What needs to be done: List every number written in digits in the forum thread about database indexes and planning, keeping any letter or sign attached to it.

Supplied passage:
※ ※ ※

Are you just trying to create employment for yourself? This is amazingly bad advice. I literally get hired to fix these setups by people that take this approach.
Yes, it's good to periodically review query plans.
But designing and planning for data retrieval is part of a design process. And it's easy. Even Django since 2003 allowed you to define indexes inside your models. Got a 100m record table and you're adding a column you want to query by interatively? Rollout an index. This is normal day-to-day software development...
The write overhead is wild speculation. 99% of business are read heavy.
It sounds like he's thinking of it from the DBA perspective, where they have to react to sudden changes in behavior from devs with little or no warning - since the devs don't talk to them.
DBAs doing proactive index creation when they don't know what the devs are doing is indeed futile.
The devs, however, should definitely be doing proactive database design/planning whenever they do anything, since they can (and will!) cause emergencies and downtime by not considering the impact of how they are interacting with/using the database.
If the devs are directly writing SQL, this is also relatively easy to get them into doing. If they're using a heavyweight ORM, it's nearly impossible to figure out what SQL it's going to run sometimes (and difficult to even trigger in a test), and so the devs often won't even try.

※ ※ ※

Dataset entries:
Computed values

At the r2SCAN level, Ga<sub>3</sub>LaNi (space group I4mm) shows an electronic DOS in a window of about ±0.2 eV centered on the Fermi energy of 0.468 states/eV per atom, a polarization-averaged intraband plasma energy of 4.799 eV, a bare in-plane plasma frequency ω<sub>p</sub>,ab of 4.934 eV, a free-carrier plasma energy in the c direction of 4.518 eV, an orientation-averaged ρλ product of 13.08 10⁻¹⁶ Ω m² and a resistivity–mean free path product in the basal plane of 12.49 10⁻¹⁶ Ω m².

Calculated properties

gas-phase reaction Hf(NHiPr)(NMe2)3 → HfH(NMe2)3 + HN=CMe2 by ωB97M-V//PBE0-D3(BJ) (remark: not checked against measurements) → reaction enthalpy ΔHr at T = 298 K 172.4 kJ/mol, reaction free energy at 298 K and 1 bar 120 kJ/mol, reaction free energy at 500 K and 1 bar 82 kJ/mol, reaction free energy at 700 K and 1 bar 43 kJ/mol
a-InGaZnO4 at a low density of 5.24 g/cm³, Ga atom (bonded to 5 O at 1.86 to 2.25 Å), defect-free, quenched sample 2 by r²SCAN (remark: such values missed their lab check; a learned potential made the glass) → ⁷¹Ga NMR quadrupolar coupling parameter C_Q -10.8 MHz, electric-field-gradient (EFG) asymmetry η 0.35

Calculated properties

At the r2SCAN level, orthorhombic Nb3NiC [Cmcm] shows a ⟨V_Bader⟩(Nb) of 14.3 Å3, a ⟨V_Bader⟩(Ni) of 16.5 Å3 and a ⟨V_Bader⟩(C) of 11.3 Å3. At the r2SCAN level, rhombohedral TlPb4Sb3O13 [R3m] shows a ⟨V_Bader⟩(Tl) of 15.4 Å3, a ⟨V_Bader⟩(Pb) of 21.8 Å3, a ⟨V_Bader⟩(Sb) of 9.0 Å3 and a ⟨V_Bader⟩(O) of 13.5 Å3. At the r2SCAN level, hP16-WB3 [P63/mmc] shows a ⟨V_Bader⟩(W) of 11.9 Å3 and a ⟨V_Bader⟩(B) of 8.2 Å3. At the r²SCAN+U level, triclinic dicobalt diphosphate [P-1] shows a ⟨V_Bader⟩(Co) of 9.9 Å3, a ⟨V_Bader⟩(P) of 2.7 Å3 and a ⟨V_Bader⟩(O) of 13.4 Å3. At the r²SCAN+U level, rhombohedral K6NpO6 [R-3] shows a ⟨V_Bader⟩(K) of 20.0 Å3, a ⟨V_Bader⟩(Np) of 14.4 Å3 and a ⟨V_Bader⟩(O) of 17.3 Å3. At the r²SCAN+rVV10 level, monoclinic K3AuSe13 [P2/c] shows a ⟨V_Bader⟩(K) of 21.1 Å3, a ⟨V_Bader⟩(Au) of 24.8 Å3 and a ⟨V_Bader⟩(Se) of 30.8 Å3. According to r2SCAN, tetragonal BaLa2Ag3 [P4/mmm] has a ⟨V_Bader⟩(Ba) of 30.1 Å3, a ⟨V_Bader⟩(La) of 25.0 Å3 and a ⟨V_Bader⟩(Ag) of 32.7 Å3. According to r2SCAN, Y5Co2Ag2 [P-1] has a ⟨V_Bader⟩(Y) of 18.0 Å3, a ⟨V_Bader⟩(Co) of 27.0 Å3 and a ⟨V_Bader⟩(Ag) of 33.9 Å3.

Simulation summary

Formula, Space group, System, Theory, Adsorption energy of whole CH4 in r2SCAN [eV]
A15 Nb3Sn, Pm-3n, (110) surface, r²SCAN, -0.34
Sc5Ni4Ge6, Immm, (011) surface, r²SCAN, -0.19
A15 Nb3Bi, -, (100) surface plane, r²SCAN, -0.18
Ag2HgSiTe4, #121, (102) surface plane, r²SCAN, -0.09
Dy2Co2Ga, #71, (001) surface plane, r²SCAN, -0.14
SmNiSi3, #65, (131) surface plane, r²SCAN, -0.23
petříčekite (copper diselenide), -, (101) surface plane, r²SCAN, -0.07
ordered GaSb0.125As0.875, #216, (110) surface plane, r²SCAN, -0.09
Ce2InO2, #139, (103) surface plane, r²SCAN, -0.17
Dy2Rh2In, Immm, (112) surface, r²SCAN, -0.25
LuThRh8B8, P-4m2, (001) surface, r²SCAN, -0.24
Ga2Ti7O6, #12, (20-1) surface plane, r²SCAN, -0.14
First-principles data

With r²SCAN+U, we obtain for cubic Fr2CeAgCl6 (francium cerium silver chloride) (space group Fm-3m, No. 225) an n-type DOS effective mass of 11 m₀, an effective DOS Nc (T = 300 K) of 9.2e+20 per cm³, a splitting between the lowest CB and the next like-spin CB of 0.00 eV, an energy of the opposite-spin conduction band minimum above the CBM of 0.88 eV, a valence-band density-of-states effective mass of 24 m₀ and a valence-band effective DOS at 300 K of 2.9e+21 per cm³.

DFT results

Crystal  Symmetry  System  Theory  Remark  Result
HfSiO  P4/nmm  -  PBE  doubtful  N(E) within ~0.2 eV of E_F 0.137 states/eV per atom
wurtzite SiGe  P63mc  (10-10) surface, 10.1 Å film, hydrogen-capped  PBE  -  E_vac − E_CBM 3.58 eV
Hf2 Mg1 O5 (010)  Cmcm  d_slab = 10.4 Å  PBEsol  -  ionization potential (IP) 7.12 eV
C2 Si1 Zr1  R3m  -  PBEsol  -  length of lattice vector a 3.291 Å; c-axis lattice parameter 67.27 Å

Computed values

With r²SCAN, we obtain for Ta4CO (C2/m) an average of the 6 shortest interatomic distances from the O site of 2.233 angstrom.
With r²SCAN, we obtain for Sc4GeSe2O (P2/m) an average of the 6 shortest interatomic distances from the O site of 2.433 angstrom.
Calculations on ScHfTi$_{2}$O$_{4}$ (P2/m) with r²SCAN yield an average of the 6 shortest interatomic distances from the O site of 2.195 angstrom.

Simulation summary

MnBeSiO4 in Pc; PBE; total magnetic moment per atom 0.00 μB/atom
TiFeF8 in P-1; r²SCAN+U+rVV10; total magnetic moment per atom 0.00 μB/atom
Ga3Ti in Pm-3m; r2SCAN; total magnetic moment per atom 0.00 μB/atom
Lu2TiO5 in Pnma; r2SCAN; total magnetic moment per atom 0.00 μB/atom
PdAg2Br6 in P-31c; r²SCAN+rVV10; total magnetic moment per atom 0.00 μB/atom
FeBaO4 in Pnma; r²SCAN+U; total magnetic moment per atom 0.00 μB/atom
Al4VSc in F-43m; r2SCAN; total magnetic moment per atom 0.17 μB/atom
CoLa4LiO8 in Cmmm; PBE; total magnetic moment per atom 0.00 μB/atom
Sn2AgSc in P4/mmm; r2SCAN; total magnetic moment per atom 0.00 μB/atom
LiMg2AlTe4 in Pc; HSEsol; total magnetic moment per atom 0.00 μB/atom
PdLi2Ge in F-43m; r2SCAN; total magnetic moment per atom 0.00 μB/atom
FeThRuO6 in P21/m; r²SCAN+U; total magnetic moment per atom 0.00 μB/atom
Computed values

Formula & Space group & Case & Theory & Remark & Result \\
\hline
LaFe$_{3}$B$_{4}$O$_{12}$ & R32 & neutral O-site vacancy (site 2 of 3), cell size N$_{atoms}$ = 40 & DFT-HSE06 & not the ground state & calculated maximum gap around the Fermi energy 1.513 eV; calculated energy separation between the highest filled and lowest empty states 0.615 eV; total magnetic moment per cell 28 Bohr magnetons; highest spin magnetic moment among all atomic sites 4.182 Bohr magnetons \\
Rh$_{6}$PtGa & C2/m & neutral Pt on the Ga site, 32-atom supercell, referenced to the pure elements & DFT-r2SCAN & - & defect formation enthalpy ΔH$_{f}$ 1.15 eV \\
Sr$_{3}$La$_{3}$ScSe$_{8}$ & R$\bar{3}$m & - & r2SCAN+D3(BJ)-ATM & - & DOS within ~0.4 eV of E$_{F}$ 0.377 states/eV per atom \\
KRhSeS & C2/m & - & PET-OMat-S (machine-learned potential) & - & v$_{t}$ (polycrystal) 2.538 km/s; Debye temperature Θ$_{D}$ from the average sound velocity 299.6 K \\
Al$_{2}$Te$_{5}$ & C2/m & isolated sheet, 1-layer & vdW-DF-C09 & - & calculated E$_{g}$^dir 1.472 eV \\
CePtBi & F-43m & - & r2SCAN+SOC & - & DOS within ~0.2 eV of E$_{F}$ 0.250 states/eV per atom; highest spin magnetic moment among all atomic sites 0.910 Bohr magnetons; magnitude of the largest atomic orbital magnetic moment 0.205 Bohr magnetons \\
thortveitite-type Mn$_{2}$P$_{2}$O$_{7}$ & - & Au-for-Mn substitution, on 1 of 8 sublattice sites & r2SCAN+rVV10 & not the ground state & substitution energy 5.37 eV \\
Au$_{6}$In & R$\bar{3}$ & - & PBEsol+SOC & - & DOS within ~0.4 eV of E$_{F}$ 0.315 states/eV per atom \\
Y$_{5}$Sc$_{4}$In$_{4}$(101) surface & I4/m & 8.8 Å thick & DFT-PBEsol & - & electron work function 3.32 eV \\
FeCoPdNi(110) surface & P4mm & 7.2 Å thick & DFT-HSE06 & - & DOS within ~0.2 eV of E$_{F}$ 0.273 states/eV per atom; spin polarisation near the Fermi level -10.81 %; highest spin magnetic moment among all atomic sites 3.449 Bohr magnetons \\
MnFe$_{3}$Ni(110) surface & I4mm & 3.9 Å thick & DFT-HSE06 & doubtful: it includes the strain energy of another functional's geometry & surface energy per unit area 1.83 J/m² \\
Sr2NiCu3Si2 & P3m1 & (11-20) surface, 10.2 Å film & DFT-HSE06 & - & electron work function 3.32 eV \\
Ba8Ir4AlGa3 & R3m & - & PET-OMAD-S (machine-learned potential) & - & average volume per atom 36.9 Å3/atom \\
Fe7PtNi6 & P4/mmm & - & PBEsol+DMFT & - & largest lasting magnetic moment of any d shell in the paramagnetic regime 2.247 Bohr magnetons; maximum equal-time d-shell moment 2.605 Bohr magnetons \\
Au$_{2}$InSn(100) surface & Pmmn & 8.5 Å thick & r2SCAN+SOC & - & electron work function 4.46 eV \\
Ba2TiMnSe6 & - & (10-10) film, about 12 Å thick, with S for the outermost Se & DFT-PBEsol & - & calculated band gap 0.00 eV \\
First-principles data

CdAlSbSe (space group #160) / GGA-PBEsol / bulk modulus: 52 GPa
Sc6CoNi3Zn2 (space group #107), (001) in-plane biaxial strain of -0.8% / TM / electronic density of states near the Fermi level (within about 0.4 eV): 0.687 states/eV per atom
Ca2SnTe3 (space group #12) / GGA-PBEsol / average volume per atom: 31.4 Å^3/atom
YIrH6 (space group #166) / GGA-PBEsol / electron effective mass: 0.54 m0
Hf2ZrIn (space group P4/mmm) / HSE06 hybrid DFT / calculated E_g: 0.00 eV
MgZnSe2 (space group #115), at 6 gigapascals / PBEsol+D3(BJ) / calculated smallest valence-to-conduction band gap at the same k-point: 2.196 eV
NaAgCdSiTe4 (space group #82) / GGA-PBEsol / average volume per atom: 32.3 Å^3/atom
orthorhombic CsPbBr3 (space group #62) / r2SCAN meta-GGA / a-axis lattice constant: 9.850 angstrom / lattice parameter b: 4.611 angstrom / c lattice constant: 16.94 angstrom / density: 5.005 g/cc / mean distance to the closest neighbouring atom: 3.116 angstrom / shortest Pb–neighbor distance in the first coordination shell: 2.864 angstrom [experiment: a = 8.261 Å (powder XRD, on the paper's own axes), density = 4.87 g/cm³ (orthorhombic, 300 K)]
PtN2O2 (space group #166), at 2 gigapascals / HSE06+D3 / average volume per atom: 12.9 Å^3/atom
AgAl2S3I (space group Cm), on the lattice of AgGa2S3I / HSE06 hybrid DFT / mean distance to the closest neighbouring atom: 2.337 angstrom / average distance from the Al site to its 4 nearest neighbors: 2.312 angstrom
Ca2BN2Cl (space group #166) / GLLB-SC / calculated smallest valence-to-conduction band gap at the same k-point: 6.081 eV [experiment: Ca2BN2Cl (Pnma): band gap = 3.99 eV (powder, diffuse reflectance)]
alpha-AlAsO4, (0001) in-plane biaxial strain of +1.5% / PET-OMat-S (machine-learned potential) (remark: without LO-TO splitting) / top zone-centre optical mode: 987 cm-1
In4AlAs5 (space group #160) / GGA-PBEsol / formation energy: -0.23 eV per atom
TiGa (space group #123) / HSE06 hybrid DFT / calculated E_g: 0.00 eV
zinc-blende MgSe (space group F-43m) / HSE06 hybrid DFT / calculated E_g: 3.65 eV [experiment: band gap = 4.05 eV (zinc blende, 300 K)]
BaCaSnBi (space group #47) / PET-OMAD-S (machine-learned potential) / bulk modulus: 34 GPa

Simulation summary

Formula; Symmetry; System; Theory; Result
Sr2NiIrO5; P4/mmm; no spin; r²SCAN; mean atomic volume 12.8 A^3/atom
La3HfSb5; P63/mcm; -; GGA-PBEsol; magnetic moment 0.00 μB/atom
BiCaO2I; I4mm; -; r²SCAN; "ρ 6.29 g/cc; formation energy ΔE_cp relative to the most competing phases 12 meV/atom; cohesive energy 4.25 eV/atom"
RhPSe; Pca21; -; GGA-PBE; mean atomic volume 16.7 A^3/atom
Cs2CaSc2S5; R3m; -; r2SCAN+rVV10; formation energy per atom -2.05 eV/atom
rubidium lanthanum sulfide Rb2LaS2; R-3m; -; r2SCAN+rVV10; mean atomic volume 38.7 A^3/atom
nickel cobalt iron selenide NiCoFe2Se8; P2; -; r2SCAN+rVV10; "ρ 7.00 g/cc; formation energy ΔE_cp relative to the most competing phases 22 meV/atom; cohesive energy 3.77 eV/atom; electronic density of states at the Fermi level N(E_F) 0.17 per eV per atom"
tetragonal La-1111; -; -; r²SCAN; "ρ 6.48 g/cc; formation energy ΔE_cp relative to the most competing phases -109 meV/atom; cohesive energy 5.59 eV/atom"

First-principles data

We ran r2SCAN meta-GGA on Pd<sub>4</sub>GeHf (P-6m2, No. 187) and found that its electronic DOS in a window of about ±0.2 eV centered on the Fermi energy is 0.546 states/eV per atom.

※ ※ ※

Answer area:
- 2003
- 100m
- 99%